### What to produce
According to the presentation transcript on crop production and prices, what level per tonne did some tenders go above in the course of March?

### Document section
====
Fantastic. Thank you, Luke. So I think Luke has already mentioned that we have made a very positive start to 2024. We've reported on where we are in the first 2 months of the year, so crop up in comparison to the same couple of months in 2023. As we look further into the future, we remain extremely positive. Obviously, our new acquisitions that we made in 2023 form a good basis for continuing crop growth as do the continuing increases in yields from our existing areas and you get a very strong and clear picture of that from the chart that we've put on the slide to illustrate that exact position. And of course, having made those acquisitions in 2023 whilst they are a significant increase in our planted hectarage that doesn't mean that we're not interested in looking for further opportunities to increase our planted area and to continue that story of ongoing growth for the group and there are a number of areas that we're currently looking at right now. We're continuing to obtain certifications for our mills and particularly the mill that we opened last year, securing RSPO. It already had 1 certification, but it secured it's RSPO certification last month, which is fantastic. And then from a pricing perspective, we started the year seeing prices in the sort of mid $700s, but it's very pleasing to be able to report just in the course of March, we've seen some tenders go above $800 per tonne. So both from an enterprising perspective, then we see very positive signs as we sit here talking to you today. So we're extremely enthusiastic as we report to you today in terms of both crop production and price and indeed, as you can get a sense from there, the longer-term prospects. So that concludes our presentation for today. I'll pass back just now to the IMC team before we then move on to questions.
====
### Data for review

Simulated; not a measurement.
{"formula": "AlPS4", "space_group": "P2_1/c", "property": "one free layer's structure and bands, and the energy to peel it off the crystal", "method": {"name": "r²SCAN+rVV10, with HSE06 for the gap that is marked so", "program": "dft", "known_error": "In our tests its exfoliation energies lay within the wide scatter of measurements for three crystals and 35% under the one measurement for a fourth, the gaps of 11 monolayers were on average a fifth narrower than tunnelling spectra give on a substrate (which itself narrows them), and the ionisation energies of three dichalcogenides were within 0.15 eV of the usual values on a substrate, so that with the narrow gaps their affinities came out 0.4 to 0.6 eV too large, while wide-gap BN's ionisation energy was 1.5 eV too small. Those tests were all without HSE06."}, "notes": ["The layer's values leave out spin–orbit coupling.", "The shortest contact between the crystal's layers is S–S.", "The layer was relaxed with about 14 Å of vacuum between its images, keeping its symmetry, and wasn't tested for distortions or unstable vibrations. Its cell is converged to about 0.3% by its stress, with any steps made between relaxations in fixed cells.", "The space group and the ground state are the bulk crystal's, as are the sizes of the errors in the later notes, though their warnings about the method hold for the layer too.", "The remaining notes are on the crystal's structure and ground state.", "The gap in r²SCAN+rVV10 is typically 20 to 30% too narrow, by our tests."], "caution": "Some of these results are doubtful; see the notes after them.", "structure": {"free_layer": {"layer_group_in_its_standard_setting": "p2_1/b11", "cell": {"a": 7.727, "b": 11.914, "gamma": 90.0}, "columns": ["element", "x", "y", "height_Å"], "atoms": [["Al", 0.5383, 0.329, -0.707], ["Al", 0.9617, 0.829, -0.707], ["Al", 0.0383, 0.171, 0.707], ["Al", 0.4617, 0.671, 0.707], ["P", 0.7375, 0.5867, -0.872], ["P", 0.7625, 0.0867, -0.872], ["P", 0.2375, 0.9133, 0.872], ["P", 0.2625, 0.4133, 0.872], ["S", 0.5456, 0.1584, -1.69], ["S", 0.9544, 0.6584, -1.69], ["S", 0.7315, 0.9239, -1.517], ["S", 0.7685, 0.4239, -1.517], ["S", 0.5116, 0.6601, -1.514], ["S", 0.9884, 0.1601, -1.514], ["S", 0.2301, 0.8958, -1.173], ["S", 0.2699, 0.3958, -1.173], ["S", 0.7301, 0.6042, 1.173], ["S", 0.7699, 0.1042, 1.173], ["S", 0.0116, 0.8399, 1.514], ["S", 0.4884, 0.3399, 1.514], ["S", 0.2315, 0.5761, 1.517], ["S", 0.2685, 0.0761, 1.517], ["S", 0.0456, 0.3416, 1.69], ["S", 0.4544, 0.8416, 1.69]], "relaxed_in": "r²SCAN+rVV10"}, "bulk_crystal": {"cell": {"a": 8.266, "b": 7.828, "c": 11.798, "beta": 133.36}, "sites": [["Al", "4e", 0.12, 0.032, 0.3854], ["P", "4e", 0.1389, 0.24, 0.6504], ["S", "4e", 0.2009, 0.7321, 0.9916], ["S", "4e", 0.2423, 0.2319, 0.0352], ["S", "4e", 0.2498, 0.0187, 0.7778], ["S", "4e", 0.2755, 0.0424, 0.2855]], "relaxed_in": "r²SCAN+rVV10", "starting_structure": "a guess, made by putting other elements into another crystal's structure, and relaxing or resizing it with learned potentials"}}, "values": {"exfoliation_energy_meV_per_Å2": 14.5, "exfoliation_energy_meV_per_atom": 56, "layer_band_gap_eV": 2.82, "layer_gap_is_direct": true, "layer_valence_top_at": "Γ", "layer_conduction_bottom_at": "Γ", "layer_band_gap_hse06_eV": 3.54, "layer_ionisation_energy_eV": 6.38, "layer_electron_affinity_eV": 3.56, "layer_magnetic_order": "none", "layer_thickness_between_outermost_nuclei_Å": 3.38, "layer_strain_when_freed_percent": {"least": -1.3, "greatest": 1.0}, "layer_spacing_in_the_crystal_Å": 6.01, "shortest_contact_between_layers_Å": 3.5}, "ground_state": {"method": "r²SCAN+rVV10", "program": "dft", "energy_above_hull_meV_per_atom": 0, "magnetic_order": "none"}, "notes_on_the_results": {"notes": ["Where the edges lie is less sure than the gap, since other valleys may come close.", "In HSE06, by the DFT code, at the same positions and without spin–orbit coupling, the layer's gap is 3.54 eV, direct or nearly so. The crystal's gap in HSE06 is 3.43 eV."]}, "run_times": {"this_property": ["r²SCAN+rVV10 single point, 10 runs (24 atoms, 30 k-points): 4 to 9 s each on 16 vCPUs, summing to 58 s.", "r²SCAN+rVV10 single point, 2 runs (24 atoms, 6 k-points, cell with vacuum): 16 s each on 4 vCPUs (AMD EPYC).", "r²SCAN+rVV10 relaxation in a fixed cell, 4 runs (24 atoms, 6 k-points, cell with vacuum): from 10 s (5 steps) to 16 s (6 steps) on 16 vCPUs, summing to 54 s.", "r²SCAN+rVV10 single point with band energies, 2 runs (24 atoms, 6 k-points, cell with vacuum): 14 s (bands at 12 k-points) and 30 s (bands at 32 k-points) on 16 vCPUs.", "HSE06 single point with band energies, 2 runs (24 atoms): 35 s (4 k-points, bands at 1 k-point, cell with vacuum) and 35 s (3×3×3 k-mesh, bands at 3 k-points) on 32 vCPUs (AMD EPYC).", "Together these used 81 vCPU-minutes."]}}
====
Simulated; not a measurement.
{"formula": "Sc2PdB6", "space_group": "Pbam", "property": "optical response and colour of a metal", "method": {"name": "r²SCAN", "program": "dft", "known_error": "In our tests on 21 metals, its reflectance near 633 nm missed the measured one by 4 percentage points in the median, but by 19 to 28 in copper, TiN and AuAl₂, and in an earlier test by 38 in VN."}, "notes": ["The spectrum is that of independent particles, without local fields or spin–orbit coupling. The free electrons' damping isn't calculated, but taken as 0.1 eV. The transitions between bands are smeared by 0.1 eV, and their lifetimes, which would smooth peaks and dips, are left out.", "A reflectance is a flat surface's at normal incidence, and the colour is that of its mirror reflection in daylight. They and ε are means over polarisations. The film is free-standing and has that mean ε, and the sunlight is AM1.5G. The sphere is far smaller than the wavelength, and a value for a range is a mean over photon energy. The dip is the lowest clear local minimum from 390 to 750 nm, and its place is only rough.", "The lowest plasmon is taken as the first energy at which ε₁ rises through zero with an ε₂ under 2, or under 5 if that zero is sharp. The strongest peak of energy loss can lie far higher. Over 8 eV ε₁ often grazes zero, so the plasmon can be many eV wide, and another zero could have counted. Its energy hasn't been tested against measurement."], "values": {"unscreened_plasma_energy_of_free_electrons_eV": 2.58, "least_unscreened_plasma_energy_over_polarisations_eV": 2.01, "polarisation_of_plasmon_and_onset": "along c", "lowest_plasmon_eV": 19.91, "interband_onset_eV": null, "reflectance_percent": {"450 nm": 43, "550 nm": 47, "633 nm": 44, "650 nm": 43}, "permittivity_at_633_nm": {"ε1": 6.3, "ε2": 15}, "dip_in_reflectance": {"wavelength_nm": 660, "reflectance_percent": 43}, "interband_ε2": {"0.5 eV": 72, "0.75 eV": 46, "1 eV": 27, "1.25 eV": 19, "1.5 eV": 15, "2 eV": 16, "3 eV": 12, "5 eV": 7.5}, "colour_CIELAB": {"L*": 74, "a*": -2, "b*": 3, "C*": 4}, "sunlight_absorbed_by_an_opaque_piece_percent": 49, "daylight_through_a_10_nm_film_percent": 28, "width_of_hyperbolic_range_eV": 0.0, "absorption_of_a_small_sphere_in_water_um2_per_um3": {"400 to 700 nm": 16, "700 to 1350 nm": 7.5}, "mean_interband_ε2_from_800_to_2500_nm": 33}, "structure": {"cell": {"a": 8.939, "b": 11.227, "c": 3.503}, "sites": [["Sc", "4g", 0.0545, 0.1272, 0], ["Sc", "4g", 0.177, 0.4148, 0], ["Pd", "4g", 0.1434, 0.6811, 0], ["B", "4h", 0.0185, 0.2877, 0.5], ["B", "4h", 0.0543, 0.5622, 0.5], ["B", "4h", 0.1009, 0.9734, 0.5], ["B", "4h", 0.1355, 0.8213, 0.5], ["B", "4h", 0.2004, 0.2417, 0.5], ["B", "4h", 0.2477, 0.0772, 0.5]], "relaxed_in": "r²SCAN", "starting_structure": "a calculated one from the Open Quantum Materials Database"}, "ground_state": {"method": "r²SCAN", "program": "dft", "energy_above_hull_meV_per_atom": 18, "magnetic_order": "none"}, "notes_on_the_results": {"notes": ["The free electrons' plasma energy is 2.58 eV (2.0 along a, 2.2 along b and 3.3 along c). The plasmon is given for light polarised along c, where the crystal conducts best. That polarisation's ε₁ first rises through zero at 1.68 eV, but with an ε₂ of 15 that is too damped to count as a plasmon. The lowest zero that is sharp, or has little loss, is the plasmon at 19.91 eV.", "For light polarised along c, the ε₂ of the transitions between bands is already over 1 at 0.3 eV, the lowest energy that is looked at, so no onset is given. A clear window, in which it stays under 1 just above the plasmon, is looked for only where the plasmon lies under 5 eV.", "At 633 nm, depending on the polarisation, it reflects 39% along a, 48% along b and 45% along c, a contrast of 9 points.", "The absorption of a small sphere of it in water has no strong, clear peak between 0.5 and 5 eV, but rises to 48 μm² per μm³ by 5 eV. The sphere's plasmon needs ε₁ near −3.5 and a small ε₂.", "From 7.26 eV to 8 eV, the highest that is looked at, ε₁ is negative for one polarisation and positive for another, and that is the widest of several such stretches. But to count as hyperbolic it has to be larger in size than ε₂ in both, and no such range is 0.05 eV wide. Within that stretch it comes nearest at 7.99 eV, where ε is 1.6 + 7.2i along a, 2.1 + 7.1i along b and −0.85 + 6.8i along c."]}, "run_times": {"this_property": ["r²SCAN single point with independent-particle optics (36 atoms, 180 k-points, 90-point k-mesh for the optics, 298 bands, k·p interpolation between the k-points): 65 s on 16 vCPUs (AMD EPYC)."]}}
====
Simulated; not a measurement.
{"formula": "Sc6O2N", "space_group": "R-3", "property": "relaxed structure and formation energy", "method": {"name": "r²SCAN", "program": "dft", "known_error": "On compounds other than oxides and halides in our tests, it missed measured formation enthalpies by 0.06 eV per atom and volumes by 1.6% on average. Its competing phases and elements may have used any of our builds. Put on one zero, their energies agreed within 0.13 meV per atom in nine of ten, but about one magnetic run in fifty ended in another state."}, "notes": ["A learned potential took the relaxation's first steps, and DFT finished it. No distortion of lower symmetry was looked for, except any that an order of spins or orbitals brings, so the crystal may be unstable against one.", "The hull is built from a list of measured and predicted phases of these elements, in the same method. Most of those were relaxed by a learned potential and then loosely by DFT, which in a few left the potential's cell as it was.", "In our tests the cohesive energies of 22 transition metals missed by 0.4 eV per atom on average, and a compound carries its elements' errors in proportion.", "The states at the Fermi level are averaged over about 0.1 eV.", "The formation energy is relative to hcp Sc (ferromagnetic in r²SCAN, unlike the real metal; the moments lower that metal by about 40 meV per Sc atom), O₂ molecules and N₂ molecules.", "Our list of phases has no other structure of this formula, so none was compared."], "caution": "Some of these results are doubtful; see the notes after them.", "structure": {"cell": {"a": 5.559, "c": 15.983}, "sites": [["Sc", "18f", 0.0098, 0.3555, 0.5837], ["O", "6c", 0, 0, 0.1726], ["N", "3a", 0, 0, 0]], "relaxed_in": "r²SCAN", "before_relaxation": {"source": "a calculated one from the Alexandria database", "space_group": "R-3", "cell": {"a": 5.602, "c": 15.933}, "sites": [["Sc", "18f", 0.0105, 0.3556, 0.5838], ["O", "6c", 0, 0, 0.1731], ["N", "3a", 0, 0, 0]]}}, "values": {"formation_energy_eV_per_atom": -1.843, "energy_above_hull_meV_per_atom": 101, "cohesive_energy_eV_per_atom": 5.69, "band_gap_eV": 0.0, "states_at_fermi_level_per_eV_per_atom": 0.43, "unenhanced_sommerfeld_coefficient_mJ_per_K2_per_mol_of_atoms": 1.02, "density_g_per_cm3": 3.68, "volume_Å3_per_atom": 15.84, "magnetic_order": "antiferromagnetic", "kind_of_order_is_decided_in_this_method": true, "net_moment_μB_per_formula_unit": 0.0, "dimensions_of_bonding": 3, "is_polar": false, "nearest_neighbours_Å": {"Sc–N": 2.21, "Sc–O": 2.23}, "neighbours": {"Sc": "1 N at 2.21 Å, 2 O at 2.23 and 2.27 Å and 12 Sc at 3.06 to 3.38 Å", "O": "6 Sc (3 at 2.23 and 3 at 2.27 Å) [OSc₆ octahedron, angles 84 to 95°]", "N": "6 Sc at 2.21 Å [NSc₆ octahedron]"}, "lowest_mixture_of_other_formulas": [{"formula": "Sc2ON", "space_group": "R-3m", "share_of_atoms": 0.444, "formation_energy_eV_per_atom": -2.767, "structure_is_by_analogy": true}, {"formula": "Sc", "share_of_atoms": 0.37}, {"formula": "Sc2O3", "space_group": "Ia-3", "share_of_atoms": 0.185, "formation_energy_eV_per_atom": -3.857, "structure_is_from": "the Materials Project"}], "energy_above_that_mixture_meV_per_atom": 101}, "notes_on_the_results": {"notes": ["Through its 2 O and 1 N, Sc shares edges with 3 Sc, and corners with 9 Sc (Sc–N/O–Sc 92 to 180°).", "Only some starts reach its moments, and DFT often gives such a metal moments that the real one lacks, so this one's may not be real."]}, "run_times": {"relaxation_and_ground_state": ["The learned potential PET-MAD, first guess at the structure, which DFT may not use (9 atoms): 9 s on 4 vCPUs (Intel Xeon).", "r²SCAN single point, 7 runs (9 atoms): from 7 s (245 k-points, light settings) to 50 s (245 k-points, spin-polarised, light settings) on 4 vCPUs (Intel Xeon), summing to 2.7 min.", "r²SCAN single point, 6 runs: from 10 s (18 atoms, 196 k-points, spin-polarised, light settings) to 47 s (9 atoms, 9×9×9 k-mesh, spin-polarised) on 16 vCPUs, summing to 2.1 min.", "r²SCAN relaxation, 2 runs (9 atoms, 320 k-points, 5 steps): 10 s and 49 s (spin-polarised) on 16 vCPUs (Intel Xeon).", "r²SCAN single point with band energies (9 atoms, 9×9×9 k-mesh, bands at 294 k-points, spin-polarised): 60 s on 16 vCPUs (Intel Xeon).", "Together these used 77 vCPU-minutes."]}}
====
### Exercise response
$800 per tonne